We use both of the methods on campus, requiring registration of the MAC addresses before accessing the network, except for some special cases, such as dorms and wireless. The normal, default, action is to use the static method, assigning an IP address in the appropriate building IP network. The dynamic method is used for devices/computers that need to access the wired network in multiple locations, such as laptops, that may need to be used in any building on campus. Domain Name Service (DNS) names for static IP assignments may be defined as the registrant specifies, such as mycomputer.mitc.louisville.edu. Dynamic addresses are generic pool names, such as dhcp034.mitc.louisville.edu. Some devices/computers require static addresses, such as servers (web, file, print), but most computers can use dynamic IP addresses with no problems, an example being home users who receive dynamic assignments from their Internet Service Provider (ISP). We do allow unregistered devices/computers on the wired network to receive a private, restricted to campus, IP address allowing them some access.

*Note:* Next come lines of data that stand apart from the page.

First-principles data

GGA-PBEsol predicts that CGe2Si7 [#160] (remark: without LO-TO splitting) has a highest-frequency Γ mode without LO–TO splitting of 734 cm^-1.
HSE gives Al2AsCuS2 [#119] (remark: without LO-TO splitting) a highest-frequency Γ mode without LO–TO splitting of 461 cm^-1.
PET-OMat-S (machine-learned potential) predicts that AlGa2La3Si3Sr3 [#5] (remark: without LO-TO splitting) has a highest-frequency Γ mode without LO–TO splitting of 311 cm^-1.
PET-OMat-S (machine-learned potential) predicts that NbTaMo4 [Cmmm] (+3% shear strain between [100] and [001]) (remark: without LO-TO splitting) has a highest-frequency Γ mode without LO–TO splitting of 258 cm^-1.
MEAM (force field) gives CoPd5 [P-62m] (+2.25% biaxial strain in the (10-10) plane, other dimensions held) (remark: without LO-TO splitting) a highest-frequency Γ mode without LO–TO splitting of 208 cm^-1.
r²SCAN predicts that CoGe4Mn2NiY2 [#21] (remark: without LO-TO splitting) has a highest-frequency Γ mode without LO–TO splitting of 284 cm^-1.
r²SCAN gives Al2AsGa2N5 [#160] (remark: without LO-TO splitting) a highest-frequency Γ mode without LO–TO splitting of 717 cm^-1.
r²SCAN+D4 predicts that AsCdNaO4 [#82] (with the lattice vectors of NaZnAsO4) (remark: without LO-TO splitting) has a highest-frequency Γ mode without LO–TO splitting of 820 cm^-1.
SevenNet-0 (machine-learned potential) predicts that Nb3Ta2Zr [#123] (remark: without LO-TO splitting) has a highest-frequency Γ mode without LO–TO splitting of 145 cm^-1.
PET-OMat-S (machine-learned potential) gives Al3BP3Sb [#25] (remark: without LO-TO splitting) a highest-frequency Γ mode without LO–TO splitting of 597 cm^-1.
GGA-PBEsol predicts that Au6GaHf [#123] (remark: without LO-TO splitting) has a highest-frequency Γ mode without LO–TO splitting of 136 cm^-1.
PET-OMat-S (machine-learned potential) predicts that In2S2Te [#71] (remark: without LO-TO splitting) has a highest-frequency Γ mode without LO–TO splitting of 267 cm^-1.
PET-OMat-S (machine-learned potential) gives BIn2LaRh2 [#123] (remark: without LO-TO splitting) a highest-frequency Γ mode without LO–TO splitting of 413 cm^-1.
GGA-PBEsol gives Ag2GeHgTe4 [#121] (+1% biaxial strain parallel to (100)) (remark: without LO-TO splitting) a highest-frequency Γ mode without LO–TO splitting of 214 cm^-1.
SevenNet-l3i5 (machine-learned potential) gives Nb3WO8 [Pm-3m] (+0.8% uniaxial strain along [111]) (remark: without LO-TO splitting) a highest-frequency Γ mode without LO–TO splitting of 559 cm^-1.
GGA-PBEsol predicts that MgIrZn2 [I4/mmm] (remark: without LO-TO splitting) has a highest-frequency Γ mode without LO–TO splitting of 305 cm^-1.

The first step in this process will be to change the default mode for assigning IP addresses from static to dynamic. We would continue to register MAC addresses, but if a static IP address is needed it would have to be specifically requested. This would make the data entry process for the MAC addresses somewhat easier. At the same time, we would begin going through all the IP subnets on campus working with the Tier 1.s and users to make sure we have identified all devices/computers requiring static IP assignments. We will move those to contiguous IP address blocks in all subnets on campus. This will allow us to have the IP addresses not requiring static assignments in contiguous blocks next to the existing contiguous dynamic blocks in each subnet.
The second step will be to covert the current dynamic IP address pools to allow any MAC address to obtain an IP address, not just ones that have been registered. We will then convert the addresses not requiring static assignments to dynamic. After this, the only registrations required would be for devices/systems requiring static IP address assignments. We will also remove the private IP network for unregistered computers, since it will be unnecessary.
The end result will be the majority of devices/computers would work with no registration and the static assignments needed could be handled directly by Network Management. Many of these also require specific network location knowledge, from Network Management, and coordination with other groups, like Enterprise Security, for definition of firewall rules to allow different levels of access.